Variable Aerodynamic Damping via Co-Contraction: A Dynamic Isomorphism with Variable Stiffness Actuators
This work provides a new principle for modulating passive impedance in aerial robots, which could improve control and safety, but the results are theoretical and validated only through modeling.
The authors prove that aerodynamic co-contraction in a dual-rotor actuator can tune passive damping while maintaining constant net force, and validate this with a first-principles model. They formalize the mechanism as a Variable Aerodynamic Damping Actuator (VADA) and show it is dynamically isomorphic to variable stiffness actuation.
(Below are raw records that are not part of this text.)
{"formula": "NbAlF3", "sg": "Pm-3m", "xc": "PET-MAD-S 1.6 (machine-learned potential)", "formation energy from the elements [eV per atom]": -1.68}
{"formula": "rhombohedral V₃Al₄C₆", "sg": "R3̄m", "xc": "SevenNet-l3i5 (machine-learned potential)", "bulk modulus B_0 [GPa]": 197}
{"formula": "orthorhombic OsMoNb₆", "sg": "Pmmm", "xc": "HSE", "remark": "doubtful: it includes the strain energy of another functional's geometry", "formation energy from the elements [eV per atom]": -0.23}
{"formula": "rhombohedral WLu₆O₁₂", "sg": "R3̄", "xc": "r²SCAN", "remark": "doubtful", "conduction-band effective mass [m_e]": 4.67}
{"formula": "monoclinic MnCdTe₂", "sg": "Cm", "case": "-1% biaxial strain in the (001) plane", "xc": "SevenNet-0 (machine-learned potential)", "strain-induced change in total energy [meV per atom]": 1.006, "mean in-plane normal stress in the tension-positive convention [GPa]": -0.461}
{"formula": "monoclinic Al₂NaS₃I", "sg": "Cm", "case": "on the lattice of AgAl2S3I", "xc": "HSE", "conduction-band effective mass [m_e]": 0.38}
{"formula": "Cu2In", "sg": "C2/m", "xc": "r2SCAN-L", "formation energy from the elements [eV per atom]": 0.06, "expt.": "Cu2In (η, P63/mmc): formation enthalpy = -24 kJ/mol, or -0.0829 eV/atom"}
{"formula": "cubic Cd₈IrCu₃", "sg": "Pm3̄m", "xc": "HISS", "calculated bandgap [eV]": 0.00}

Computed values

| Formula | Symmetry | Functional | Result |
|---|---|---|---|
| hexagonal Ca₂Cu₃Ge | P6₃/mmc, no. 194 | DFT-r2SCAN | calcium 3d density of states at the Fermi energy per eV per calcium atom 0.56; copper 3d density of states at the Fermi energy per eV per copper atom 0.10; germanium 4s density of states at the Fermi energy per eV per germanium atom 0.028; germanium 4p density of states at the Fermi energy per eV per germanium atom 0.37 |
| Sc2GaAlC | P4/mmm | DFT-r2SCAN | scandium 3d density of states at the Fermi energy per eV per scandium atom 0.17; gallium 4s density of states at the Fermi energy per eV per gallium atom 0.002; gallium 4p density of states at the Fermi energy per eV per gallium atom 0.12; aluminum 3p density of states at the Fermi energy per eV per aluminum atom 0.041; carbon 2p density of states at the Fermi energy per eV per carbon atom 0.034 |
| tetragonal SrNiRuB₂ | I4̄m2, no. 119 | DFT-r2SCAN | strontium 4d density of states at the Fermi energy per eV per strontium atom 0.12; nickel 3d density of states at the Fermi energy per eV per nickel atom 0.12; ruthenium 4d density of states at the Fermi energy per eV per ruthenium atom 0.10; boron 2p density of states at the Fermi energy per eV per boron atom 0.11 |
| filled skutterudite NdOs₄As₁₂ | - | DFT-r2SCAN | neodymium 5d density of states at the Fermi energy per eV per neodymium atom 0.15; osmium 5d density of states at the Fermi energy per eV per osmium atom 0.89; arsenic 4s density of states at the Fermi energy per eV per arsenic atom 0.012; arsenic 4p density of states at the Fermi energy per eV per arsenic atom 0.37 |
| tetragonal La₂Cu₄ZnAl₃ | P4̄m2, no. 115 | DFT-r2SCAN | lanthanum 5d density of states at the Fermi energy per eV per lanthanum atom 1.46; lanthanum 4f density of states at the Fermi energy per eV per lanthanum atom 0.095; copper 3d density of states at the Fermi energy per eV per copper atom 0.13; zinc 3d density of states at the Fermi energy per eV per zinc atom 0.012; aluminum 3p density of states at the Fermi energy per eV per aluminum atom 0.75 |
| TiAg3Au6 | P21/m | DFT-r2SCAN | titanium 3d density of states at the Fermi energy per eV per titanium atom 1.26; silver 4d density of states at the Fermi energy per eV per silver atom 0.034; gold 5d density of states at the Fermi energy per eV per gold atom 0.085 |
| Sr2CaLa | P4mm | DFT-r2SCAN | strontium 4d density of states at the Fermi energy per eV per strontium atom 0.41; calcium 3d density of states at the Fermi energy per eV per calcium atom 0.37; lanthanum 5d density of states at the Fermi energy per eV per lanthanum atom 1.26; lanthanum 4f density of states at the Fermi energy per eV per lanthanum atom 0.071 |
| hexagonal Pr₈CoGa₃ | P6₃mc, no. 186 | DFT-r2SCAN | praseodymium 5d density of states at the Fermi energy per eV per praseodymium atom 0.30; cobalt 3d density of states at the Fermi energy per eV per cobalt atom 0.16; gallium 4s density of states at the Fermi energy per eV per gallium atom 0.010; gallium 4p density of states at the Fermi energy per eV per gallium atom 0.16 |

First-principles data

| Formula | Symmetry | Case | Theory | V/N [Å^3/atom] |
|---|---|---|---|---|
| UPt4Au | F-43m | - | MS1 | 17.1 |
| Sr2HfPbO6 | R3 | - | SevenNet-0 (machine-learned potential) | 14.7 |
| Hf2NiSi2 | C2/m | - | HSE12s | 15.5 |
| ScTa3O9 | Pnma | - | MACE-MPA-0+D3(BJ) (machine-learned potential) | 11.3 |
| Sr4AgCu3 | Pmm2 | - | BEEF-vdW | 30.4 |
| Fe2Pd2Ni3 | C2/m | -0.8% biaxial strain in the (001) plane | EAM (force field) | 12.3 |
| ordered Sr2Zn0.5Cd0.5Si2OS6 | P-4 | +3% uniaxial strain along [100] | HSE06 hybrid DFT | 23.4 |
| TaNb2VN4 | Pmm2 | at 9 GPa | r2SCAN meta-GGA | 10.1 |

DFT results

| Formula | Symmetry | Method | Remark | Hole mass (harmonic mean over directions) [m_e] |
|---|---|---|---|---|
| diindium pentatelluride(I) | - | r2SCAN+rVV10 | doubtful | 0.374 |
| Zn2GaPN4 | I-4, no. 82 | DFT-r2SCAN | - | 1.010 |
| LaAlS2 | Pmn21, no. 31 | DFT-r2SCAN | doubtful | 0.690 |
| In4AlP4As | I-4m2, no. 119 | DFT-r2SCAN | - | 0.199 |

We prove that aerodynamic co-contraction in a redundant dual-rotor actuator can tune a passive, trim-defined aero-mechanical damping while keeping the commanded net force constant. In particular, we define an incremental damping coefficient as the local sensitivity of net thrust to air-relative velocity at a trim and prove that it increases monotonically along constant-force fibers under a mild aerodynamic hardening condition. We then validate the required damping and hardening properties from a first-principles Blade Element Theory derivation, which yields a minimal thrust model affine in inflow and explicitly reveals the speed--inflow coupling driving the effect. The resulting mechanism is formalized as a Variable Aerodynamic Damping Actuator (VADA) and shown to be dynamically isomorphic to stiffness modulation in antagonistic variable-stiffness actuation (VSA), similar to the co-contraction of tendons by muscle co-activation. The same fiber-density principle also enhances the active aerodynamic promptness measure of redundant multirotors. Finally, an impedance-form representation clarifies the roles of common-mode and differential-mode actuation in the control of passive impedance and the equilibrium velocity of the VADA system.